He brought back with him memories and designs of a Moroccan castle, and got local architect George Behrensmeyer to execute them from Illinois materials. The interior included a courtyard with a marble mosaic reflecting pool, with a balcony above. The adjoining tower made visual reference to the Mosque of Thais in Tunisia, and even included a harem room. Word is Metz built the castle for the woman of his dreams — who was never any more real than that.

The indoor courtyard of the Villa Kathrine has a marble mosaic reflecting pool and a second-floor balcony. (One Illinois/Zachary Sigelko)

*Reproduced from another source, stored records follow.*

DFT results

Within HSE03, ilmenite nickel(II) titanate(0001) surface (18.1 Å slab) (remark: not the ground state) is found to have a net spin moment of 0.40 μB/atom.
Au4V(110) surface [I4/m, tetragonal] (4.5 Å slab) was studied in PBEsol, where its vacuum work function equals 5.02 eV.
ordered GaAl0.5In0.5O3 [R3, rhombohedral] was studied in PW91, where its calculated band gap E_g equals 2.43 eV.
CrNbSe4 [P2/m, monoclinic] was studied in rev-vdW-DF2, where its mean interlayer spacing ⟨d⟩ equals 6.148 Å.
P on the C site (3-fold site) in ordered Na0.25Li0.75C [Pmm2, orthorhombic] (1 out of 16) was studied in PBEsol+D3, where its total spin moment m_s of the cell equals 1 μ_B and its largest local spin magnetic moment μ_spin equals 0.152 μ_B.
The (010) surface of BiVN2F2 [Cmmm] (11.3 Å film) was studied in LDA, where its DOS within ~0.2 eV of E_F equals 0.603 states/eV per atom, its spin polarisation near the Fermi level equals 56.25 % and its largest local spin magnetic moment μ_spin equals 0.952 μ_B.
Within LDA, the (001) surface of Co2NiCu2 [Immm] (18.6 Å film) is found to have a vacuum work function of 4.13 eV.
Within PBEsol, C on the N site in wurtzite aluminum nitride [P6_3mc, hexagonal] (C doping level: 12.5%) is found to have a total spin moment m_s of the cell of 1 μ_B and a largest local spin magnetic moment μ_spin of 0.304 μ_B.
Within PBEsol, monoclinic sodium nickel oxide is found to have a net spin moment of 0.25 μB/atom.
Within r²SCAN, ilmenite cadmium metastannate [R-3, rhombohedral] is found to have a calculated band gap E_g of 1.80 eV. In the lab, it shows a band gap of 3.07 eV (ilmenite).
Within PBEsol, ordered Mg0.6Zn0.4O(110) surface [I4/mmm, tetragonal] (4.2 Å slab) is found to have an electron affinity of 2.89 eV.
Within PBEsol, D019 Fe3Ga is found to have a DOS within ~0.4 eV of E_F of 0.771 states/eV per atom, a spin polarisation near the Fermi level of -9.09 % and a largest local spin magnetic moment μ_spin of 2.140 μ_B. Measurements on Fe3Ga (Fm-3m) find an ordered moment of 2.5 μB (for Fe).
Cs3Mg3Br7Cl2 [C2/m] was studied in SevenNet-0 (machine-learned potential), where its v_t (polycrystal) equals 1.395 km s⁻¹ and its elastic-constant Debye temperature T_D equals 144.6 K.
A neutral H interstitial in C3HfNbTa [P3m1, trigonal] (pure-element reservoirs, 24-atom supercell) was studied in LAK (remark: doubtful: it includes the strain energy of another functional's geometry), where its defect formation energy equals 1.71 eV.
In3GaN4 [Pm] was studied in PBE, where its average distance from Ga to its 4 nearest neighbors equals 2.017 Å.
Te on the Cl site (site 2 of 2) in ordered LiCl0.75Br0.25 [Cmmm, orthorhombic] (1 out of 12) was studied in PBE, where its total spin moment m_s of the cell equals 1 μ_B and its largest local spin magnetic moment μ_spin equals 0.320 μ_B.
TaNb2N3 [Amm2] was studied in PBE, where its ΔH_f equals -1.14 eV/atom.
Within LDA, polar orthorhombic zirconium dioxide(100) surface (5.3 Å slab) is found to have an ionization potential (IP) of 7.63 eV.
Within PBEsol, Nb on the W site (site 1 of 2) in ordered W0.75Mo0.25Si2 [P2/m, monoclinic] (1 out of 6) is found to have an energy of substitution of -0.34 eV.
Ca on the La site in LAO [Imma, orthorhombic] (Ca doping level: 12.5%) was studied in r²SCAN, where its lattice parameter a equals 5.340 Å, its cell parameter along the b axis equals 7.562 Å, its c-axis lattice parameter equals 5.354 Å, its average distance from the dopant site to its 12 nearest neighbors equals 2.689 Å and its ΔV/V (per-atom volumes) equals -0.633 %.
A sheet of Tl2O [R-3m] (2 layers) was studied in r2SCAN+D3(BJ), where its cleaving energy equals 0.35 J m-2.
Within PBEsol, cupric oxide(101) surface [P4_2/mmc, tetragonal] (7.6 Å slab) is found to have a vacuum work function of 5.44 eV. Experimentally, CuO (C2/c) has a work function of 5.34 eV (photoemission).
Within PET-OMat-S (machine-learned potential), C3Nb2Ta [P-3m1, trigonal] is found to have a bulk modulus of 294 GPa.
Within PBE+D3, As2Ga3P(100) surface [Imm2, orthorhombic] (8.0 Å slab) is found to have an electron affinity of 3.95 eV.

The indoor courtyard of the Villa Kathrine has a marble mosaic reflecting pool and a second-floor balcony. (One Illinois/Zachary Sigelko)

Some say the villa was named for his mother. Another story was that he built it for a German woman he met in Africa and became engaged to — thus, perhaps, the “K” and the dropped “E” — but she might have died while he was having it constructed. In any case, she never showed up in Quincy to seal the deal.

Metz lived alone in the building along with his 200-pound mastiff, Bingo. When Bingo died in 1906, Metz supposedly buried him in the Villa Kathrine rose garden complete with a diamond-studded dog collar — a local yarn that has prompted its share of midnight grave-digging in the garden over the years.

Another local story suggests that the place is haunted, and that the clitter-clatter of Bingo’s toenails can sometimes be heard on the tile floors.

Metz, however, supposedly never let a woman into the castle but for housekeepers and relatives, although he was also known to throw lavish dinner parties, so weigh one story against the other.

He was prevailed upon to sell it in 1912, apparently in something of a ruse involving a railroad that wanted to use the property for a rail yard, and the building almost immediately fell into disuse and disrepair. Metz lived out his days in various local hotels until dying from pneumonia in 1937.

Somehow, the building survived, and it was bought by the Quincy Park District, which still formally owns it, in 1955. In 1978, local preservationists calling themselves Friends of the Castle and led by the Quincy Jaycee-Ettes (now known as the Illinois Women of Today) formed a group to restore the building to its original state. (That group marked its 40th anniversary last year.) Restoration was pretty much completed in 1998, although work is of course ongoing.

In 1987, it became the official Quincy Tourist Information Center, located at 532 Gardner Expressway, and it continues to serve in that capacity today. It is open almost every day, including holidays, and its winter hours are 9 a.m. to 4 p.m. Monday through Saturday, 1 to 4 p.m. Sunday.

It remains something of a marvel: a Moroccan castle dropped down on the edge of Illinois overlooking the Mississippi River.